A rhetoric I see occasionally regarding games with a user-generated content focus in an established franchise, is that the devs have somehow run out of ideas or gotten lazy. Jokes about Mario Maker meaning Nintendo doesn't know what to do with 2D Mario next, Sonic Forces' OC maker meaning SEGA have given up trying to make good use of the franchise's bloated cast. "Let's just get the player to do it". I assume these ideas are completely baseless, but do you have any useful insider thoughts on it?
I’ve been thinking a lot about user generated content in the past year, and there’s really nothing nefarious or lazy about it. If anything, it’s more of a new set of challenges for a different kind of team than what you may have expected in the past.
Here’s the thing - AAA professionals like me usually build most of the game’s content for a large target audience. In order for us to make the most efficient use of our development resources, content designers have to build content that is aimed at the broadest spectrum of players. This generally means that we don’t have the sort of bandwidth to experiment with more creative themes or level ideas. We can’t include a kaizo-style stage in the critical path. We can’t include more than one or two kaizo stages at all, because we have to spend the majority of our time building for the major audience. But do you know who isn’t beholden to those kinds of business and production constraints? Do you know who doesn’t have to make content for everybody and can instead focus on the small niche that really enjoys that sort of stuff?
The answer to these questions is players like you. Players aren’t beholden to revenue targets, production schedules, or bug triage. Players have a lot more freedom to experiment with things than we do with the final product.
This brings me to the first core pillar of a “maker” project - the challenges for a “maker” project are different, so we need to field a different kind of team. Instead of staffing up with a lot of content and level designers to build a lot of levels, a "maker” project needs a lot more system designers, UI/UX designers, and engineers who can build the systems for the players to create the levels and content. This is a really big challenge in and of itself! Most level design tools are super duper complicated because they have to be - the designers who use those level design tools need a lot of fine tuned control in order to create extremely nuanced environments, placement of objects and AI, and so on. But players don’t have that kind of training or time to learn, and the kind of tools we have to use usually require weeks of training before people are proficient with them. This means that our main goals here are to condense all of these details into a user experience that does most of what the players will want and keep it easy and simple to pick up. User experience and user interface work is the most important thing for any user generated content element, because it’s the main factor in the percentage of players who will engage with the creation elements.
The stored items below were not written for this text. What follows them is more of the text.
Calculated properties

potassium lead iodide K6PbI8 (Fm-3m, cubic) / r2SCAN+rVV10 / conduction-band density-of-states effective mass 1.8 m_e / effective density of states in the conduction band at 300 K 6e+19 cm^-3 / CB1–CB2 separation 0.34 eV / hole effective mass mp* 3.4 m_e / valence-band density-of-states effective mass 7.5 m_e / NV (300 K) 5.1e+20 cm^-3
BaCaFe4O8 (P-31m) / r2SCAN+U / conduction-band density-of-states effective mass 30 m_e / effective density of states in the conduction band at 300 K 4e+21 cm^-3 / energy distance to the next-lowest conduction band with the same spin orientation 0.00 eV / hole effective mass mp* 5.8 m_e / valence-band density-of-states effective mass 10 m_e / NV (300 K) 8e+20 cm^-3
cobalt indium oxide Co2In2O7 (I4_1/amd, tetragonal) / r2SCAN+U / conduction-band density-of-states effective mass 0.92 m_e / effective density of states in the conduction band at 300 K 2.2e+19 cm^-3 / energy distance to the next-lowest conduction band with the same spin orientation 0.50 eV / hole effective mass mp* 3.5 m_e / valence-band density-of-states effective mass 4.1 m_e / NV (300 K) 2.1e+20 cm^-3
potassium strontium neptunium bromide K2SrNpBr8 (P2/m, monoclinic) / r2SCAN+rVV10 / conduction-band density-of-states effective mass 8.0 m_e / effective density of states in the conduction band at 300 K 5.6e+20 cm^-3 / energy distance to the next-lowest conduction band with the same spin orientation 0.00 eV / spin splitting between the conduction band edges 0.63 eV / hole effective mass mp* 21 m_e / valence-band density-of-states effective mass 10 m_e
barium strontium zirconium oxide BaSrZr2O6 (Cmmm, orthorhombic) / r²SCAN / conduction-band density-of-states effective mass 0.78 m_e / effective density of states in the conduction band at 300 K 1.7e+19 cm^-3 / CB1–CB2 separation 0.01 eV / hole effective mass mp* 2.0 m_e / valence-band density-of-states effective mass 3.1 m_e / NV (300 K) 1.4e+20 cm^-3
C11H15NO7S2V (P-1, triclinic) / r2SCAN+rVV10 / conduction-band density-of-states effective mass 6.0 m_e / effective density of states in the conduction band at 300 K 3.7e+20 cm^-3 / energy distance to the next-lowest conduction band with the same spin orientation 0.02 eV / spin splitting between the conduction band edges 0.10 eV / hole effective mass mp* 37 m_e / valence-band density-of-states effective mass 11 m_e
C13H8BrClFNO (P-1, triclinic) / r2SCAN+rVV10 / conduction-band density-of-states effective mass 6.2 m_e / effective density of states in the conduction band at 300 K 3.9e+20 cm^-3 / CB1–CB2 separation 0.19 eV / hole effective mass mp* 5.9 m_e / valence-band density-of-states effective mass 7.0 m_e / NV (300 K) 4.6e+20 cm^-3
lanthanum oxyorthosilicate (C2/c, monoclinic) / r²SCAN / conduction-band density-of-states effective mass 0.84 m_e / effective density of states in the conduction band at 300 K 1.9e+19 cm^-3 / CB1–CB2 separation 0.42 eV / hole effective mass mp* 2.6 m_e / valence-band density-of-states effective mass 3.5 m_e / NV (300 K) 1.6e+20 cm^-3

Simulation summary

lanthanum lutetium gallium oxide (LaLuGa$_{2}$O$_{6}$) in R32 | DFT-HSE06 | density: 8.085 g/cm³ | mean distance to the nearest neighbour: 2.029 Å | lattice constant a: 5.457 Å | lattice constant c: 13.12 Å | mean distance from La to its 3 nearest neighbours: 2.349 Å | mean distance from Lu to its 3 nearest neighbours: 2.197 Å
intermetallic CuIrIn$_{4}$ in P4/mmm | DFT-r2SCAN | density: 9.369 g/cm³ | mean distance to the nearest neighbour: 2.740 Å | mean distance from Ir to its 8 nearest neighbours: 2.740 Å | mean distance from Cu to its 8 nearest neighbours: 2.740 Å
barium calcium oxide (Ba$_{3}$CaO$_{4}$) in Pm-3m | DFT-HSE06 | density: 5.459 g/cm³ | mean distance to the nearest neighbour: 2.697 Å | lattice constant a: 5.394 Å | mean distance from Ba to its 6 nearest neighbours: 2.697 Å
TaTiRu$_{2}$Ni$_{2}$Pt$_{2}$ in Cmmm | DFT-r2SCAN | density: 14.10 g/cm³ | mean distance to the nearest neighbour: 2.632 Å | mean distance from Ta to its 12 nearest neighbours: 2.699 Å | mean distance from Ti to its 12 nearest neighbours: 2.693 Å
intermetallic V$_{4}$W$_{4}$Sn in Imm2 | DFT-r2SCAN | density: 12.74 g/cm³ | mean distance to the nearest neighbour: 2.611 Å | lattice constant a: 3.145 Å | lattice constant b: 9.333 Å | lattice constant c: 9.393 Å | mean distance from V to its 2 nearest neighbours: 2.594 Å
Hf$_{2}$TiPt$_{2}$NiAl$_{3}$ in Amm2 | DFT-r2SCAN | density: 10.61 g/cm³ | mean distance to the nearest neighbour: 2.590 Å | lattice constant a: 3.439 Å | lattice constant b: 12.12 Å | lattice constant c: 7.016 Å | mean distance from Hf to its 11 nearest neighbours: 2.901 Å
Sr3Zn2Ga in P-3m1 | DFT-r2SCAN | density: 4.391 g/cm³ | mean distance to the nearest neighbour: 3.326 Å | lattice constant a: 5.481 Å | lattice constant c: 13.47 Å | mean distance from Sr to its 8 nearest neighbours: 3.360 Å
SrLa2Mg3Pd6Hg3 in F222 | DFT-r2SCAN | density: 8.521 g/cm³ | mean distance to the nearest neighbour: 2.810 Å | lattice constant a: 5.844 Å | lattice constant b: 12.76 Å | lattice constant c: 17.54 Å | mean distance from Sr to its 8 nearest neighbours: 3.242 Å
intermetallic Mo$_{6}$CoIr in Pm-3 | DFT-r2SCAN | density: 11.45 g/cm³ | mean distance to the nearest neighbour: 2.512 Å | mean distance from Ir to its 12 nearest neighbours: 2.765 Å | mean distance from Co to its 12 nearest neighbours: 2.749 Å
P2-sodium cobalt oxide in P6$_{3}$/mmc | DFT-HSE06 | density: 5.085 g/cm³ | mean distance to the nearest neighbour: 2.024 Å | mean distance from Na to its 2 nearest neighbours: 2.326 Å
zinc ruthenium oxide (Zn$_{4}$RuO$_{6}$) in R-3c | DFT-r2SCAN | density: 5.924 g/cm³ | mean distance to the nearest neighbour: 1.982 Å | lattice constant a: 9.152 Å | lattice constant c: 10.63 Å | mean distance from Zn to its 6 nearest neighbours: 2.274 Å
Zr8CuNiGa2 in P422 | DFT-r2SCAN | density: 7.008 g/cm³ | mean distance to the nearest neighbour: 2.745 Å | lattice constant a: 6.665 Å | lattice constant c: 5.289 Å | mean distance from Ni to its 10 nearest neighbours: 2.765 Å | mean distance from Cu to its 10 nearest neighbours: 2.770 Å
Cs$_{6}$TeSO$_{8}$F$_{2}$ in F-43m | DFT-HSE06 | density: 4.097 g/cm³ | mean distance to the nearest neighbour: 2.261 Å | lattice constant a: 12.21 Å | mean distance from Te to its 4 nearest neighbours: 1.809 Å | mean distance from S to its 4 nearest neighbours: 1.478 Å
RbCdInIBr$_{5}$ in P1 | DFT-r2SCAN | density: 4.051 g/cm³ | mean distance to the nearest neighbour: 2.815 Å | lattice constant a: 7.009 Å | lattice constant b: 7.195 Å | lattice constant c: 7.938 Å | mean distance from Br to its 2 nearest neighbours: 2.751 Å
CuAgZnSiSe$_{2}$Te$_{2}$ in C2 | DFT-HSE06 | density: 5.494 g/cm³ | mean distance to the nearest neighbour: 2.454 Å | lattice constant a: 8.162 Å | lattice constant b: 11.97 Å | lattice constant c: 5.819 Å | β of the conventional cell: 133.9 °
copper silver tin antimonide (Cu$_{2}$AgSn$_{3}$Sb$_{3}$) in R3 | r2SCAN+rVV10 | density: 7.524 g/cm³ | mean distance to the nearest neighbour: 2.638 Å | lattice constant a: 7.183 Å | lattice constant c: 14.17 Å | mean distance from Cu to its 6 nearest neighbours: 2.634 Å | mean distance from Ag to its 6 nearest neighbours: 2.816 Å
Rb4Al5In in Imm2 | DFT-HSE06 | density: 2.937 g/cm³ | mean distance to the nearest neighbour: 3.057 Å | lattice constant a: 6.413 Å | lattice constant b: 15.96 Å | lattice constant c: 6.538 Å | mean distance from In to its 4 nearest neighbours: 2.785 Å
KNiCl$_{3}$ (potassium nickel trichloride) in C2/m | DFT-PBEsol | density: 2.622 g/cm³ | mean distance to the nearest neighbour: 2.384 Å | lattice constant a: 11.24 Å | lattice constant b: 9.180 Å | lattice constant c: 5.020 Å | β of the conventional cell: 93.25 °
Zn$_{4}$Se$_{5}$O$_{3}$ in P-43m | DFT-r2SCAN | density: 5.762 g/cm³ | mean distance to the nearest neighbour: 2.476 Å | lattice constant a: 5.877 Å | mean distance from O to its 4 nearest neighbours: 2.481 Å | mean distance from Se to its 4 nearest neighbours: 2.593 Å
intermetallic ZrHf$_{2}$Ta$_{2}$Co in I-4m2 | DFT-PBEsol | density: 13.26 g/cm³ | mean distance to the nearest neighbour: 2.812 Å | lattice constant a: 4.438 Å | lattice constant c: 22.10 Å | mean distance from Hf to its 12 nearest neighbours: 2.976 Å | mean distance from Ta to its 12 nearest neighbours: 2.975 Å
intermetallic Co$_{4}$RhNiAl$_{6}$ in Imm2 | DFT-PBEsol | density: 6.617 g/cm³ | mean distance to the nearest neighbour: 2.450 Å | lattice constant a: 4.049 Å | lattice constant b: 5.705 Å | lattice constant c: 12.15 Å | mean distance from Rh to its 8 nearest neighbours: 2.509 Å
SnGe$_{3}$Si$_{9}$C in Cm | DFT-r2SCAN | density: 3.612 g/cm³ | mean distance to the nearest neighbour: 2.260 Å | lattice constant a: 16.61 Å | lattice constant b: 3.816 Å | lattice constant c: 9.385 Å | β of the conventional cell: 111.6 °
intermetallic Li$_{8}$Rh$_{4}$AlGa$_{3}$ in P-43m | DFT-r2SCAN | density: 5.563 g/cm³ | mean distance to the nearest neighbour: 2.560 Å | lattice constant a: 5.943 Å | mean distance from Ga to its 8 nearest neighbours: 2.573 Å | mean distance from Al to its 8 nearest neighbours: 2.574 Å
ZnCdHg6S4Te2Se2 in Cm | DFT-r2SCAN | density: 7.068 g/cm³ | mean distance to the nearest neighbour: 2.549 Å | lattice constant a: 14.84 Å | lattice constant b: 8.606 Å | lattice constant c: 8.661 Å | β of the conventional cell: 125.2 °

DFT results

| crystal | space group | system | theory | mean atomic volume [Å³ per atom] | experiment |
|---|---|---|---|---|---|
| TaLi₃O₄ | Pmn2₁, #31 | +1% uniaxial strain along [001] | DFT (PBEsol) | 11.2 | unstrained TaLi3O4 (C2/c): volume = 9.39 Å³/atom (diffraction) |
| CuAu-ordered Ga₂PAs | - | - | DFT (PBE) | 22.4 | - |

The second enormous challenge for “maker” projects is distribution. Making content isn’t very fun if nobody can find or play your work. Only a small percentage of the total player base will ever seriously engage with the creation tools; most will only ever play the game… and that’s only if they can find new things to play with. That means that the second pillar of any “maker” project is some kind of online back end system for players to upload their creations, for us to vet them for things like playability and presence of penis, and then put them up for distribution among other players who might want to play them. Players need a way to find levels or content to play. Maybe that’s through a robust search feature, keyword tagging for levels (e.g. “kaizo”, “automatic”, “traditional”, “water”, “weird”, “boot”, etc.), favorite creators (with a subscription or RSS style list for their latest uploads), player ratings for creators and content, featured content, and so on. These are not trivial issues by any means - they’re quite substantial technical challenges! We need a substantial back end to store and distribute the game data and we need a significant investment in the UI/UX of the system so that players can find the content they want out of all of the stuff that’s available. It’s an entirely different set of design and technical challenges from building an ordinary platformer.
The primary goal of the “maker” project is to create a self-contained ecosystem of players and creators that can build interesting types of content that is a little too weird or different for us to include in a mainline release. We usually also get to add additional content to the pool over time for post-launch support (as well as our own professionally-designed levels to showcase ways to use that new content). Overall the paradigm lets us get a better return on development resources in terms of player engagement by empowering the players to make the sort of content that we can’t realistically spend our resources on. It really isn’t that we ran out of ideas, it’s that we wanted to try tackling a different set of challenges and have a different team makeup to do it.